Diaries Magazine

That Which Haunts You Makes You Stronger

Posted on the 23 February 2013 by Missliabilities
It was 8th grade and not my most attractive year. I was short, awkward, and pale. I was wearing a C-cup bra and weighed around 90 pounds - but no one else in my grade had boobs yet so everyone treated me like shit. I didn't know how to dress myself, but refused to let my stepmom set out my clothes. Braces adorned my top and bottom teeth. I had to wear headgear at night. I played the French Horn. God, I was an ugly duckling.
And I was in love with a boy named Jon who played the saxophone.
Jon knew I had a crush on him and thought I was repulsive. We went to summer band camp together where they hosted an uncomfortable dance night. I danced with him and remembered that my skin felt like it was on fire.
On Valentine's Day, 4 months before I would leave Texas and start a new life in Pennsylvania, the school had a rose sale. You could give roses to your crush or friends (yellow = friends, pink = crush, red = love, white = secret admirer). I was an office assistant at the time and got to run around the store delivering these adorable roses to happy students.

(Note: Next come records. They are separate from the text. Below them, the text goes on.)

compound & space group & case & theory & remark & result \\
\hline
SrTiH$_{4}$ & R$\bar{3}$m, rhombohedral & - & GGA-PBEsol & - & DOS near E$_{F}$ (about ±0.2 eV) 0.355 states/eV per atom; arithmetic mean of the Voigt and Reuss shear moduli 36.61 GPa; VRH-averaged elastic modulus E 94.29 GPa; C11 109.0 GPa; C12 52.70 GPa; C13 44.15 GPa \\
VNi$_{3}$Si$_{2}$ & P$\bar{6}$m2, hexagonal & - & RPA@r2SCAN & - & heat of formation -0.20 eV per atom \\
HfFe$_{4}$Al$_{8}$ & I4/mmm, tetragonal & under 5 GPa & WC & - & magnetic moment per atom 0.35 μB per atom \\
Co$_{4}$PdRu$_{3}$ & P$\bar{6}$m2, hexagonal & - & GGA-PBEsol & not the ground state & magnetic moment per atom 0.74 μB per atom \\
Ta$_{6}$FeAl$_{2}$ & P$\bar{6}$2m, hexagonal & - & DFT-LDA & - & DOS near E$_{F}$ (about ±0.2 eV) 0.665 states/eV per atom \\
Mg2CuAlS4 & I-42m & on the lattice of Mg2CuAlSe4 & SCAN & doubtful & hole conductivity effective mass (directional harmonic mean) 4.987 mₑ \\
selenium & C2/m, monoclinic & under 6 GPa & optB88-vdW & doubtful & DOS near E$_{F}$ (about ±0.2 eV) 0.599 states/eV per atom \\
Ga2PAs & R-3m & - & r²SCAN & - & heat of formation -0.32 eV per atom \\
Ge$_{3}$Si$_{3}$N$_{8}$ & R3, rhombohedral & lattice fixed to that of Zr$_{3}$Si$_{3}$N$_{8}$ & GGA-PBEsol & - & conduction-band effective mass 0.18 mₑ \\
W2PtAl3 & R-3m & on the lattice of Ta2PtAl3 & r²SCAN & - & mean nearest-neighbour distance 2.586 Å; mean W-site bond distance (CN = 16) 3.015 Å \\
Zr$_{5}$Ni$_{2}$Au & P$\bar{4}$m2, tetragonal & - & r²SCAN & - & cell volume per atom 18.6 Å^3/atom \\
WSeTe & P$\bar{1}$, triclinic & ordered P$\bar{1}$ structure & r2SCAN+D3(BJ) & - & volumetric mass density 9.039 g cm⁻³; mean nearest-neighbour distance 2.610 Å; cell length a 6.772 Å; b 6.971 Å; cell length c 7.589 Å \\
Rh$_{5}$Sn$_{3}$ & Cmmm, orthorhombic & - & PET-MAD-S 1.6 (machine-learned potential) & - & heat of formation -0.40 eV per atom \\
SrAuZn$_{2}$Ga & I4mm, tetragonal & - & PET-OMat-S (machine-learned potential) & - & cell volume per atom 21.5 Å^3/atom \\
YGa3 & Pm-3m & -3% biaxial strain in the (001) plane, other dimensions held & PET-MAD-S 1.6 (machine-learned potential) & without LO-TO splitting & highest Γ-point phonon frequency 220 1/cm \\
MnTe & F-43m & +1.5% biaxial strain in the (111) plane, other dimensions held & GGA-PBEsol & - & M$_{orb}$ for the most magnetic atomic species 0.028 μB; strain energy per atom 2.554 meV per atom; ⟨σ$_{∥}$⟩ (tension positive) 1.133 GPa \\
antiperovskite Sr3SnO & Pm-3m & -2% biaxial strain in the (001) plane & MACE-MPA-0 (machine-learned potential) & - & cell volume per atom 26.7 Å^3/atom \\
Ag3AuCd2Ge2S4Se4 & C2 & - & PET-MAD-S 1.6 (machine-learned potential) & - & cell volume per atom 24.8 Å^3/atom \\
TaHg$_{5}$ & P4/mmm, tetragonal & - & PBEsol+SOC & - & DOS near E$_{F}$ (about ±0.2 eV) 0.625 states/eV per atom \\
Cd$_{3}$LaZr$_{2}$ & P4/mmm, tetragonal & - & r²SCAN & - & DOS near E$_{F}$ (about ±0.2 eV) 0.927 states/eV per atom \\
HfSnS$_{4}$ & C2/m, monoclinic & - & HSE06+D3 & - & cell length a 13.61 Å; b 3.622 Å; cell length c 6.350 Å; volumetric mass density 5.053 g cm⁻³; mean nearest-neighbour distance 2.534 Å; interaxial angle β in the conventional cell 116.7 deg \\
HfTi3O8 & C222 & - & HSE & - & calculated minimum vertical band gap 3.734 eV \\
scandium bromide & P6$_{3}$/m, hexagonal & - & r²SCAN & - & C33 98.23 GPa; C44 4.92 GPa; ν (Hill average) 0.217 \\
C$_{52}$H$_{62}$Si$_{2}$ & P$\bar{1}$, triclinic & - & r2SCAN+D3(BJ) & - & calculated minimum vertical band gap 0.648 eV \\
C$_{6}$Br$_{6}$ & P2$_{1}$/c, monoclinic & under biaxial strain of -0.75% in the (100) plane & HSE06+D3 & - & calculated bandgap 3.60 eV \\
Pd3Zn8 & C2/m & - & GGA-PBEsol & - & mean Pd-site bond distance (CN = 12) 2.691 Å \\
Al$_{2}$B$_{6}$P$_{2}$Sb$_{5}$As & Cm, monoclinic & - & GGA-PBEsol & - & heat of formation 0.31 eV per atom \\
Ca$_{3}$RuFe$_{2}$O$_{9}$ & P4/mmm, tetragonal & - & GGA-PBEsol & - & magnetic moment per atom 0.49 μB per atom \\
HfNi$_{2}$Al$_{5}$ & I4/mmm, tetragonal & - & vdW-DF3-opt1 & - & DOS near E$_{F}$ (about ±0.2 eV) 0.302 states/eV per atom \\
cubic perovskite calcium stannate & Pm$\bar{3}$m, cubic & - & HSE06+BSE & - & refractive index at 589 nm including excitonic effects 1.989 \\
C$_{14}$H$_{8}$O$_{2}$ & P2$_{1}$/c, monoclinic & - & PET-OMAD-S+D3(BJ) (machine-learned potential) & - & arithmetic mean of the Voigt and Reuss shear moduli 3.70 GPa; VRH-averaged elastic modulus E 9.97 GPa; ν (Hill average) 0.348 \\
CdZnSe$_{2}$ & P3m1, trigonal & under biaxial strain of -1.2% in the (0001) plane & PET-OMat-S+D3(BJ) (machine-learned potential) & without LO-TO splitting & highest Γ-point phonon frequency 216 1/cm \\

When I was in band class, an office assistant came in and pulled me aside and gave me a beautiful white rose. I couldn't believe it, I felt so special. It had a note attached to it:
 You are so ugly.
I was in shock. Jon and his best friend were snickering over at me from one corner of the band hall. My eyes welled up with tears, but I held onto them until I left class.
And every time someone in my life gets engaged and it's still not me, this memory flashes to the forefront of my mind. I wish it wouldn't.
Jon's now gay, and he's ugly as fuck.